Turkey will hold provincial elections on Sunday. In Kurdish areas in the southeast it is shaping up to be a tight race between President Recep Tayyip Erdogan’s ruling AKP and the DEM Party.

“We can take votes away from both parties,” Huda Par leader Zekeriya Yapicioglu told Rudaw’s Sangar Abdulrahman.

“The election results on April 1 will show that… Those who previously voted for DEM Party and HDP [Peoples’ Democratic Party], or those who had voted for AKP and other parties, will make their dissatisfaction clear and vote for Huda Par,” he added.

Yapicioglu claimed that there has been a campaign to discredit Huda Par for years. The party faces opposition on every side. Ultranationalists criticize it because it is a Kurdish party, Kemalists because it is an Islamist party, while DEM Party considers itself the only representative of Kurds, according to the Huda Par leader.

Yapicioglu blamed HDP for a collapse in peace talks to end decades of bloody conflict between the state and the Kurdistan Workers’ Party (PKK). The peace process started in 2013 under then-prime minister Erdogan and was mediated by the pro-Kurdish HDP, but collapsed in 2015, followed by intense urban fighting in the country’s Kurdish areas.

“If the peace process of 12 to 13 years ago was not ruined by Qandil [PKK’s mountainous stronghold], the PKK, and the leftists at HDP, I believe other steps would have been taken which would have improved the situation of our people when it comes to the Kurdish issue,” said the Huda Par leader.

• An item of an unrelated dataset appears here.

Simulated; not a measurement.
{"formula": "ZnPdF6", "space_group": "R-3", "property": "point defect", "of": {"defect": "In on Zn's site"}, "method": {"name": "r²SCAN supercell at one k-point, searched from several starting structures in PBEsol, corrected for its size, and set against HSE06's band edges", "program": "VASP 6.6.1, with our DFT code for the band edges and the permittivity, and pydefect 0.10.1 for the correction"}, "notes": ["Charges from +1 to −1 were calculated, in a supercell of 64 atoms whose images lie 9.9 Å apart. There, at one mean-value k-point, away from Γ, VASP relaxed nine defect structures with PBEsol, and then, with r²SCAN, the best at each charge that the defect held. A relaxation stops, often at its first step in the second functional, once it is predicted to gain under 4 meV more in the first or 8 meV in the second, and that gain is counted. One that runs out of steps may have up to 50 meV left. The size correction (after Kumagai and Oba) uses a static permittivity of 6.0 to 7.0 by axis.", "Only the nearest neighbours are listed, so longer bonds may be left out. In such a compound of Pd, HSE06's gap may be too wide as well as too narrow, and the levels' depths err with it. The edges' error also passes into the formation energies of charged states, and of those with a shallow or localised carrier.", "The remaining notes are on the crystal's structure and ground state.", "In our tests on compounds of Rh, Ir, Pd, Pt or Au with oxygen or a halogen, the gap in r²SCAN was typically 30 to 50% narrower than HSE06's, which may itself be too wide."], "caution": "Some of these results are doubtful; see the notes after them.", "structure": {"cell": {"a": 4.954, "c": 13.646}, "sites": [["Zn", "3a", 0, 0, 0], ["Pd", "3b", 0, 0, 0.5], ["F", "18f", 0.0102, 0.3594, 0.2485]], "relaxed_in": "r²SCAN", "starting_structure": "a measured one from the Crystallography Open Database"}, "values": {"host_band_gap_eV": 3.87, "stable_charges": [1, 0], "further_charges_may_be_stable": true, "transition_levels": [{"charges": "+1/0", "above_valence_band_eV": 2.43, "below_conduction_band_eV": 1.43, "kind": "electron localised at the defect"}], "formation_energy_with_fermi_level_at_valence_band_top_eV": {"+1": -1.91, "0": 0.53}, "formation_energy_with_fermi_level_in_mid_gap_eV": 0.03, "growth_for_these_energies": {"favours_the_defect": "most", "chemical_potentials_from_elements_at_0_K_eV": {"In": -7.95, "Zn": -6.01}, "in_equilibrium_with": ["solid InF₃ from the Materials Project", "solid PdF₃ from our own calculations"]}, "unpaired_electrons": {"+1": 0, "0": 1}, "capture_of_a_carrier": {"charge_before": 0, "captures": "hole", "zero_phonon_line_eV": 2.43, "relaxation_energy_eV": 0.86, "mean_phonon_energy_meV": 52, "huang_rhys_factor": 16.4, "classical_barrier_to_nonradiative_capture_eV": 0.73, "emission_peak_if_radiative_eV": 1.58, "emission_width_at_300_K_eV": 0.57}}, "ground_state": {"method": "r²SCAN", "program": "our DFT code", "energy_above_hull_meV_per_atom": 0, "magnetic_order": "none"}, "notes_on_the_results": {"notes": ["Aligned by the mean electrostatic potential, HSE06's valence-band top lies 1.31 eV below r²SCAN's, and its conduction-band bottom 0.46 eV above r²SCAN's, whose gap is 2.09 eV with the supercell's settings. Unless it is said below, a deep level stays put while those edges move, so its depth changes by that edge's shift.", "At the level (+1/0) the electron is localised on a single Pd (one with 6 F neighbours). Its energy is taken from the orbital that it fills, in the distorted cell with that orbital empty, since r²SCAN would spread it out, and moves with the conduction-band bottom from r²SCAN to HSE06. It isn't known whether the defect can turn negative, since no starting structure put a second electron into the first one's distortion.", "At a charge of +1, it has 6 F at 2.08 Å, where Zn had 6 F at 2.01 Å. At a charge of 0 the defect has the localised electron. 55% of its orbital is on one Pd, with 24% in all on two F nearby. The Pd's 6 bonds to F, of 1.91 to 1.95 Å, lengthen by between 0.03 and 0.18 Å.", "At a charge of 0 the defect can capture a hole from the valence-band top, which frees 2.43 eV. The atoms then move, by 1.8 amu^½ Å in mass-weighted distance, and give 0.86 eV to phonons, so the emission peaks at 1.58 eV. Of that relaxation, 0.25 eV is the correction for the cell's size, mostly for the ions' polarisation beyond it. The motion and its forces are only those within the cell. By the forces that set off that motion, the phonons' mean energy is 52 meV, and so the Huang–Rhys factor is 16. That makes the band 0.50 eV wide at half its height in the cold, and 0.57 eV at 300 K. The two states' parabolas cross 0.73 eV up, which is the classical barrier to capture without light. Any error in HSE06's gap passes into these energies. Stiff modes rule the phonons' mean energy, so the Huang–Rhys factor is a lower bound. The hole is taken from its band's edge, though by this method it first traps itself in this crystal, by 0.36 eV, which would lower the zero-phonon line by as much. In our tests in GaN, this method's emission peaks were 0.15 to 0.9 eV too low.", "At a charge of −1 the extra electrons spread widely from each of the search's usual starting structures that settled in PBEsol, whose conduction band lies too low. So three distorted starting structures were relaxed again at a k-point where that band lies 0.07 eV higher. None gave a settled structure with those electrons localised in the gap. A DX centre isn't ruled out.", "By this method an electron also traps itself in the perfect crystal, by 0.69 eV, so no more than the rest of its depth binds it to the defect.", "F₂ is taken as no richer than at 1000 K and 1 bar, and all else is at 0 K. With the Fermi level less than 1.91 eV above the valence-band top its energy is below zero, so it would form until it had pushed the Fermi level back."], "on_the_method": {"known_error": "Twenty donors' levels were 0.15 eV from measured ones on average, but the seven deeper than 0.1 eV were 0.4 off and the worst 1.4; formation energies were 0.5 eV off for Schottky and Frenkel pairs, nearly all in halides, and a like calculation of neutral oxygen vacancies was 0.8 eV off."}}, "run_times": {"this_property": ["Our DFT code, r²SCAN single point (8 atoms, 100 k-points): 5 s on 4 vCPUs (AMD EPYC).", "Our DFT code, HSE06 single point with band energies (8 atoms, 100 k-points, bands at 1 k-point): 22 s on 16 vCPUs (AMD EPYC).", "Our DFT code, r²SCAN single point with band energies (8 atoms, 6×6×6 k-mesh, bands at 4 k-points): 6 s on 4 vCPUs (AMD EPYC).", "Our DFT code, r²SCAN DFPT Γ-point phonons, permittivity and Born charges with their ground state (8 atoms, 196 k-points, further k-points of its own for the field's response): 17 s on 16 vCPUs (AMD EPYC).", "pydefect, finite-size charge corrections, 13 runs: 2 to 3 s each on 4 vCPUs (AMD EPYC), summing to 34 s.", "Its runs, timed or not, include those on the perfect crystal, and any on an element, but not those behind its hull of competing phases."]}}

“We believe the Kurdish issue in Turkey needs to be resolved, otherwise Turkey cannot progress,” he added. 

Since July 2015, nearly 7,000 people have been killed in clashes between Turkish forces and the PKK in Turkey and across the border in the Kurdistan Region, according to data from the International Crisis Group.

Yapicioglu accused the main opposition Republican People’s Party’s (CHP) of attempting to “Turkify” Kurds and denying their existence and said this is why his party supported Erdogan and AKP during the May 2023 presidential and parliamentary elections.

“Hundreds of thousands of Kurds have been killed due to the ideology of CHP, because it is a racist nationalist ideology. So in order to prevent that ideology from winning the elections, we decided to support the AKP,” he said.

There is a long history of animosity and conflict over Kurdish issues and rights in Turkey. The state has at times gone as far as denying the very existence of Kurds. 

Erdogan has been accused of using Kurds for political gain during elections. When his AKP came to power three decades ago, Kurds were provided limited cultural rights. The party has also appointed Kurdish ministers to its cabinets. The incumbent finance and foreign ministers are among them.

But after AKP fared poorly in the last municipal elections, it stripped dozens of elected pro-Kurdish mayors of their offices because of alleged links with the Kurdish rebels and replaced them with state-linked administrators.